Source (GitHub)

# 4.3. Tutorial 3: writing vertex code

In this tutorial we will look at how compute steps are built up from running pieces of work (the vertices of the compute graph) in parallel as compute sets. The process for constructing compute sets described here is the same method that the PopLibs libraries use. To learn more about vertices, please refer to our Poplar and PopLibs User Guide: Understanding Vertices.

## Setup

In order to run this tutorial on the IPU you will need to have a Poplar SDK environment enabled (see the Getting Started Guide for your IPU system).

You will also need a C++ toolchain compatible with the C++11 standard, build commands in this tutorial use GCC.

## Writing vertex code

Using `tut3_vertices/start_here` as your working directory, open `tut3.cpp` in an editor. This file has an outline program like tutorial 2, but does not use the PopLibs libraries. Instead, we will write the device code for the vertices in C++.

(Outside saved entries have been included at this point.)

First-principles data

Compound	Space group	Case	Method	Remark	Result
ScIrH6	R-3m	-	r²SCAN	-	ΔHf -0.3 eV atom⁻¹
CuFe(CO3)2	P-1	-	r2SCAN+U+rVV10	-	ΔHf -1.4 eV atom⁻¹
Mg2CrAu	C2/m	-	r²SCAN	-	ΔHf -0.2 eV atom⁻¹
CrRuO4	P2/c	-	r2SCAN+U	-	maximum local moment m_max 2.25 Bohr magnetons; magnetization 0.00 T; energy advantage of parallel spin alignment over the best alternative arrangement -221 meV per magnetic atom
CrZrSe3F	C2/m	-	r2SCAN+rVV10	-	mass density 5.42 g/cc; signed distance to the hull of all other phases (positive above) 125 meV atom⁻¹; atomization energy per atom 4.78 eV atom⁻¹
La2MgSiO6	R-3	-	r²SCAN	-	atomic volume 11 Å3/atom
Pd5Ag2Si3	P2_1/m	spin-paired calculation	r²SCAN	-	atomic volume 15 Å3/atom
Co3AuO6	P2/m	-	r2SCAN+U	-	mass density 5.97 g/cc; signed distance to the hull of all other phases (positive above) 134 meV atom⁻¹
MgSb5	C2/m	-	r2SCAN+rVV10	-	ΔHf 0.0 eV atom⁻¹
MgSc2ZrO6	R3	-	diffusion Monte Carlo on cohesion (with LDA's fixed nodes, against r2SCAN)	-	diffusion Monte Carlo correction to the cohesive energy -0.04 eV atom⁻¹
Y4As2Se3	C2	-	r2SCAN+rVV10	-	magnetization M 0.0 μB per atom
AgCrVO4	P-1	-	r2SCAN+U	-	mass density 4.90 g/cc; signed distance to the hull of all other phases (positive above) 121 meV atom⁻¹
Ca7Cd25Al16As16S32	R3m	-	r2SCAN+rVV10	-	magnetization M 0.0 μB per atom
CuBS2	P-4m2	-	r²SCAN	-	mass density 4.07 g/cc; signed distance to the hull of all other phases (positive above) 95 meV atom⁻¹; atomization energy per atom 4.35 eV atom⁻¹
LuNbO3	Pbcm	-	r2SCAN+rVV10	-	mass density 8.69 g/cc; signed distance to the hull of all other phases (positive above) -50 meV atom⁻¹; atomization energy per atom 7.33 eV atom⁻¹
CaMgTe2	R-3m	-	r2SCANh	-	computed minimum direct energy gap 3.58 eV; mass density 4.54 g/cc; signed distance to the hull of all other phases (positive above) 53 meV atom⁻¹
Cu3MoO6	P-1	-	r²SCAN	-	maximum local moment m_max 0.67 Bohr magnetons; magnetization 0.00 T; energy advantage of parallel spin alignment over the best alternative arrangement -38 meV per magnetic atom
TcNiSi2	Pnma	-	r²SCAN	-	mass density 6.90 g/cc; signed distance to the hull of all other phases (positive above) 30 meV atom⁻¹; atomization energy per atom 5.58 eV atom⁻¹; density of states at the Fermi level 0.32 per eV per atom
Ba2Ca2Sb2O	I4/mmm	-	SCAN	-	ΔHf -1.8 eV atom⁻¹
BaSnNbN3	P21/c	-	r2SCAN+rVV10	-	computed Eg 0.6 eV
ErNi2ScO5	P-1	-	r2SCAN+U	-	atomic volume 11 Å3/atom
BaMgAsF	P63mc	-	HSE	-	computed Eg 2.4 eV
Li2Ca2NdLuF12	P3	-	r2SCAN0	-	ΔHf -4.2 eV atom⁻¹
Mn7C	C2/m	-	r²SCAN	-	atomic volume 13 Å3/atom
GeTaWS7	P-1	-	r2SCAN+rVV10	-	computed Eg 0.0 eV
Pd9Pb(131) slab	Cmmm	-	r²SCAN	-	work function Φ 4.7 eV
In2WN4	Imma	-	r²SCAN	-	mass density 8.50 g/cc; signed distance to the hull of all other phases (positive above) 75 meV atom⁻¹; atomization energy per atom 4.74 eV atom⁻¹
Au2Hf2O5	C2/m	-	r²SCAN	-	ΔHf -2.4 eV atom⁻¹
Li2Ru2B3	I4/mmm	-	r²SCAN	-	magnetization M 0.0 μB per atom
Er2Fe14Co3	P63/mmc	-	r²SCAN	4f moments left out	maximum local moment m_max 2.92 Bohr magnetons; magnetization 1.89 T; modulus of the electron spin polarization P(EF) 48 %; energy advantage of parallel spin alignment over the best alternative arrangement 140 meV per magnetic atom
ZnSn2Sb2	C2/m	(31-1) surface	r2SCAN+rVV10	-	work function Φ 4.8 eV
MnGaB	Cmcm	-	r²SCAN	-	magnetization M 0.0 μB per atom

Ti6Ga2P (P-62m), Al substituting for Ga, 1 in 6; DFT-PBEsol; DOS near EF (about ±0.4 eV): 0.976 states/eV per atom
Au3Pd4Y (Pmma); HISS; DOS near EF (about ±0.4 eV): 0.224 states/eV per atom
CuCo3LaC (P6/mmm); r2SCAN+SOC; DOS near EF (about ±0.4 eV): 0.713 states/eV per atom
MoTiS2Te2 (P-6m2); DFT (LDA); DOS near EF (about ±0.4 eV): 0.640 states/eV per atom
Ga6Au6NiCo2 (R3); BEEF-vdW; DOS near EF (about ±0.4 eV): 0.596 states/eV per atom
Al2CuZr (P4/mmm), neutral interstitial C (C_i), 32-atom cell; r2SCAN+SOC; DOS near EF (about ±0.4 eV): 0.338 states/eV per atom
Nb2RhAl3 (P63/mmc); DFT (LDA); DOS near EF (about ±0.4 eV): 0.585 states/eV per atom
Nb3WS8 (Cm), Sc substituting for Nb (site 3 of 3), 1 in 12; DFT-HSE06; DOS near EF (about ±0.4 eV): 0.371 states/eV per atom
VCo6Ge6 (P6/mmm); DFT-PBEsol; DOS near EF (about ±0.4 eV): 0.849 states/eV per atom; near-EF spin polarization: 4.43 %; largest local magnetic moment (spin contribution): 0.789 μB
palladosilicide (palladium silicide), Re-for-Si substitution (Re_Si) (site 2 of 2), 16.7% Re; HSE12s; DOS near EF (about ±0.4 eV): 0.276 states/eV per atom
WTa3Ca3N8 (R-3m), C-for-N substitution (C_N) (6-fold site), 1 in 16; DFT-r2SCAN; DOS near EF (about ±0.4 eV): 0.349 states/eV per atom
Hf6TiN7 (I4/mmm); r2SCAN+SOC; DOS near EF (about ±0.4 eV): 0.327 states/eV per atom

Simulation summary

ordered AgAl0.5Ga0.5S2 (space group P3m1), 3/3 superlattice by DFT-HSE06 -> formation enthalpy -0.66 eV atom⁻¹
NbVRe2B4 (space group Amm2) by DFT-PBEsol -> formation enthalpy -0.56 eV atom⁻¹
BaHI (space group P4/nmm) by PET-MAD-S 1.6 (machine-learned potential) -> formation enthalpy -1.53 eV atom⁻¹
FrCsPtH2 (space group I4mm), 3/3 superlattice by DFT-PBEsol -> formation enthalpy -0.27 eV atom⁻¹
FeCl2, freestanding sheet by DFT (LDA) (remark: doubtful: it includes the strain energy of another functional's geometry) -> formation enthalpy -0.78 eV atom⁻¹
Ti6ZnSn (space group P4/mmm), 1 + 1 superlattice by DFT (LDA) (remark: doubtful: it includes the strain energy of another functional's geometry) -> formation enthalpy -0.22 eV atom⁻¹
La2Rh2Pd2BiSbAs2 (space group P4mm), 1 + 1 superlattice by MACE-MPA-0 (machine-learned potential) -> formation enthalpy -0.90 eV atom⁻¹
Ti2ON (space group P4/mmm) by RPA@r2SCAN -> formation enthalpy -2.15 eV atom⁻¹
Mg4RhNiAuAg (space group R-3m), 2/2 superlattice by DFT-PBEsol -> formation enthalpy -0.33 eV atom⁻¹
TaSbRh6 (space group P4/mmm), 1/1 superlattice by DFT-r2SCAN -> formation enthalpy -0.47 eV atom⁻¹
AgPO2 (space group Pm) by MACE-MPA-0+D3(BJ) (machine-learned potential) (remark: doubtful: it relaxed to a cell whose proportions differ from the given one's by over 8%) -> formation enthalpy -1.22 eV atom⁻¹
W4Co (space group I4/m) by optPBE-vdW (remark: doubtful: it includes the strain energy of another functional's geometry) -> formation enthalpy 0.21 eV atom⁻¹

Calculated properties

Compound & Space group & Case & Functional & Result \\
\hline
(101)-oriented rutile VO$_{2}$ surface & P4$_{2}$/mnm, tetragonal & top layer O, then V & r²SCAN & surface relaxation Δz of the outer O atoms (relative to the slab center, outward positive) 0.04 Å \\
(100)-oriented Ba$_{5}$Sb$_{4}$ surface & Cmce, orthorhombic & top layer Sb, then 2 Ba & r²SCAN+rVV10 & surface relaxation Δz of the outer Sb atoms (relative to the slab center, outward positive) -0.12 Å \\
La2Y2Sn2O & I4/mmm & (101) surface, ending in half a plane of YO over La & r²SCAN & surface relaxation Δz of the outer Y atoms (relative to the slab center, outward positive) -0.03 Å; surface relaxation Δz of the outer O atoms (relative to the slab center, outward positive) -0.24 Å \\
(010)-oriented rutile-like CoC$_{4}$N$_{6}$ surface & - & top layer N, then 2 C & r²SCAN & surface relaxation Δz of the outer N atoms (relative to the slab center, outward positive) -0.42 Å \\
DFT results

Within LAK ΔSCF on r2SCAN geometries, the O atom (of those within 4 Å) whose 1s level changes most at interstitial H (charge -1) in amorphous InGaZnO₄ with a low mass density of 5.24 g cm⁻³ (remark: not checked against measurements; a learned potential made the glass; some sites aren't minima in HSE06; some sites include a lasting rearrangement of the glass; most sites probably have a lower form) is found to have a 1σ scatter in ΔE_B(O 1s) over 32 sites of 0.45 eV.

DFT results

a fit to the RPA's screening (on r2SCAN's bands) run on orthorhombic lithium metathiogermanate in Cmc21 finished: inverse screening length = 1.20 Å⁻¹
a fit to the RPA's screening (on r2SCAN's bands) run on Rb2TiTe3O12 in R-3m finished: inverse screening length = 1.34 Å⁻¹
a fit to the RPA's screening (on r2SCAN's bands) run on monoclinic SnHg7Mg8O16 in C2/m finished: inverse screening length = 1.24 Å⁻¹
a fit to the RPA's screening (on r2SCAN's bands) run on orthorhombic HgCu2SiS4 in Pmn21 finished: inverse screening length = 1.29 Å⁻¹
a fit to the RPA's screening (on r2SCAN's bands) run on monoclinic NbMg2N3 in C2/c finished: inverse screening length = 1.35 Å⁻¹
a fit to the RPA's screening (on r2SCAN's bands) run on SrAg2SnS4 in I222 finished: inverse screening length = 1.26 Å⁻¹
a fit to the RPA's screening (on r2SCAN's bands) run on monoclinic ZnAg2SiTeSe3 in Cm finished: inverse screening length = 1.21 Å⁻¹
a fit to the RPA's screening (on r2SCAN's bands) run on trigonal Ga2Mg2SeS4 in P-3m1 finished: inverse screening length = 1.25 Å⁻¹
a fit to the RPA's screening (on r2SCAN's bands) run on alpha-sodium vanadium trioxide finished: inverse screening length = 1.30 Å⁻¹
a fit to the RPA's screening (on r2SCAN's bands) run on monoclinic Ga2SrAs2 in P2/m finished: inverse screening length = 1.19 Å⁻¹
Computed values

## tetragonal ZrGaSe (P4/nmm), (100) facet, t_film = 3.7 Å
LDA results
remark: doubtful: it includes the strain energy of another functional's geometry
surface energy σ: 0.99 J/m²

## monoclinic LaAs2 (P2_1/c), (001) facet, t_film = 10.2 Å
HSE06 results
surface energy σ: 0.99 J/m²

## monoclinic ordered Ga1.5Al0.5NAs (Cm), (010) facet, t_film = 8.9 Å
GGA-PBEsol results
surface energy σ: 0.07 J/m²

## monoclinic Zr2CoGa (P2_1/m), (100) facet, t_film = 10.2 Å
r²SCAN+rVV10 results
remark: doubtful: it includes the strain energy of another functional's geometry
surface energy σ: 1.64 J/m²

## tetragonal Cu2ZnBr4 (I-42m), (101) facet, t_film = 10.0 Å
HSE06 results
surface energy σ: 0.07 J/m²

## cubic VMn2As (Fm-3m), (110) facet, t_film = 4.0 Å
r²SCAN results
remark: doubtful
surface energy σ: 0.92 J/m²

## cubic RhNiCuZn (F-43m), (110) facet, t_film = 10.2 Å
vdW-DF-cx results
remark: doubtful: it includes the strain energy of another functional's geometry
surface energy σ: 2.31 J/m²

## orthorhombic La2AgCu (Pmn2_1), (100) facet, t_film = 7.0 Å
SevenNet-0 (machine-learned potential) results
surface energy σ: 0.63 J/m²

## Pt7Cu4 (P-1), (010) surface, 9.2 Å film
vdW-DF-cx results
remark: doubtful: it includes the strain energy of another functional's geometry
surface energy σ: 2.48 J/m²

## hexagonal CaPd2Sn (P6_3/mmc), (10-10) facet, t_film = 11.8 Å
GGA-PBEsol results
surface energy σ: 1.28 J/m²

## rhombohedral Sr2CuGa (R3m), (11-20) facet, t_film = 8.7 Å
HISS results
remark: doubtful: it includes the strain energy of another functional's geometry
surface energy σ: 0.63 J/m²

## PtPd2Cu (Cmcm), (010) surface, 7.7 Å film
HSE12s results
remark: doubtful: it includes the strain energy of another functional's geometry
surface energy σ: 1.48 J/m²

## orthorhombic IrB (Cmcm), (100) facet, t_film = 4.0 Å
LDA results
remark: doubtful: it includes the strain energy of another functional's geometry
surface energy σ: 3.05 J/m²

## orthorhombic CdZn2Te3 (Cmc2_1), (100) facet, t_film = 19.7 Å
PET-OMat-S (machine-learned potential) results
surface energy σ: 0.18 J/m²

## monoclinic NaLiZnSe2 (C2/m), (110) facet, t_film = 7.6 Å
HSE06 results
surface energy σ: 0.49 J/m²

## HfNbAg (P4/nmm), (100) surface, 5.1 Å film
r²SCAN results
surface energy σ: 2.01 J/m²

## tetragonal CeCoSb2 (P4/nmm), (100) facet, t_film = 8.6 Å
LDA results
remark: doubtful: it includes the strain energy of another functional's geometry
surface energy σ: 1.00 J/m²

## orthorhombic InGa2N2As (Imm2), (100) facet, t_film = 3.4 Å
GGA-PBEsol results
surface energy σ: 0.51 J/m²

## monoclinic Ga2AlAs3 (C2), (100) facet, t_film = 18.0 Å
LDA results
surface energy σ: 0.88 J/m²

## orthorhombic ordered AgCl0.5Br0.5 (Fmm2), (100) facet, t_film = 16.8 Å
HSE06 results
surface energy σ: 0.08 J/m²

## tetragonal LaPdGeN (P4/nmm), (100) facet, t_film = 5.9 Å
r²SCAN results
surface energy σ: 1.18 J/m²

## Nb5WMo4 (P4/mmm), (101) surface, 12.5 Å film
HSE06 results
remark: doubtful: it includes the strain energy of another functional's geometry
surface energy σ: 3.32 J/m²

## InAl8 (I4/mmm), (100) surface, 8.8 Å film
r²SCAN results
remark: doubtful: it includes the strain energy of another functional's geometry
surface energy σ: 0.84 J/m²

## IrIn3 (Pnma), (110) surface, 5.5 Å film
r²SCAN+SOC results
remark: doubtful: it includes the strain energy of another functional's geometry
surface energy σ: 0.89 J/m²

Simulation summary

1. Bi4Sb2Se4Te5 in Cm, two-dimensional (2D) nanosheet, thickness 1 layer: r2SCAN+D3(BJ) energy of cleavage 0.30 J/m2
DFT results

We ran RPBE ΔSCF on r2SCAN+rVV10 geometries on a surface Mo atom (bonded to 10 Mo, and to Cl of the adsorbate; level with the adsorbate-free surface's top heavy atom; one of 2 alike) beside reacted MoO2Cl2 (split into ClMo (on Mo), 2 × O (on Mo) and Cl (on Mo)) on clean Mo(110) surface (coverage 0.89 per nm²) (remark: its lab check passed, but had no case like this; other products may be lower) and found that its Fermi-referenced Mo 3d5/2 XPS binding energy calibrated to a single measured peak is 227.64 eV and its Mo 3d5/2 binding energy shift relative to the substrate peak is -0.26 eV.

The program initially adds two 4-element vectors to the graph (`v1` and `v2`). The code we are going to add will set each element of `v2` to the suffix sum of `v1`. So `v2` will contain the sum of all the elements of `v1`, `v2` will contain the sum of the elements of `v1`, starting at element 1, and so on.

## Creating a codelet

To implement this operation, we have to write some code to run on the device, known as a codelet. A file is provided for this in the tutorial directory, called `tut3_codelets.cpp`. Make a copy of this file in your working directory.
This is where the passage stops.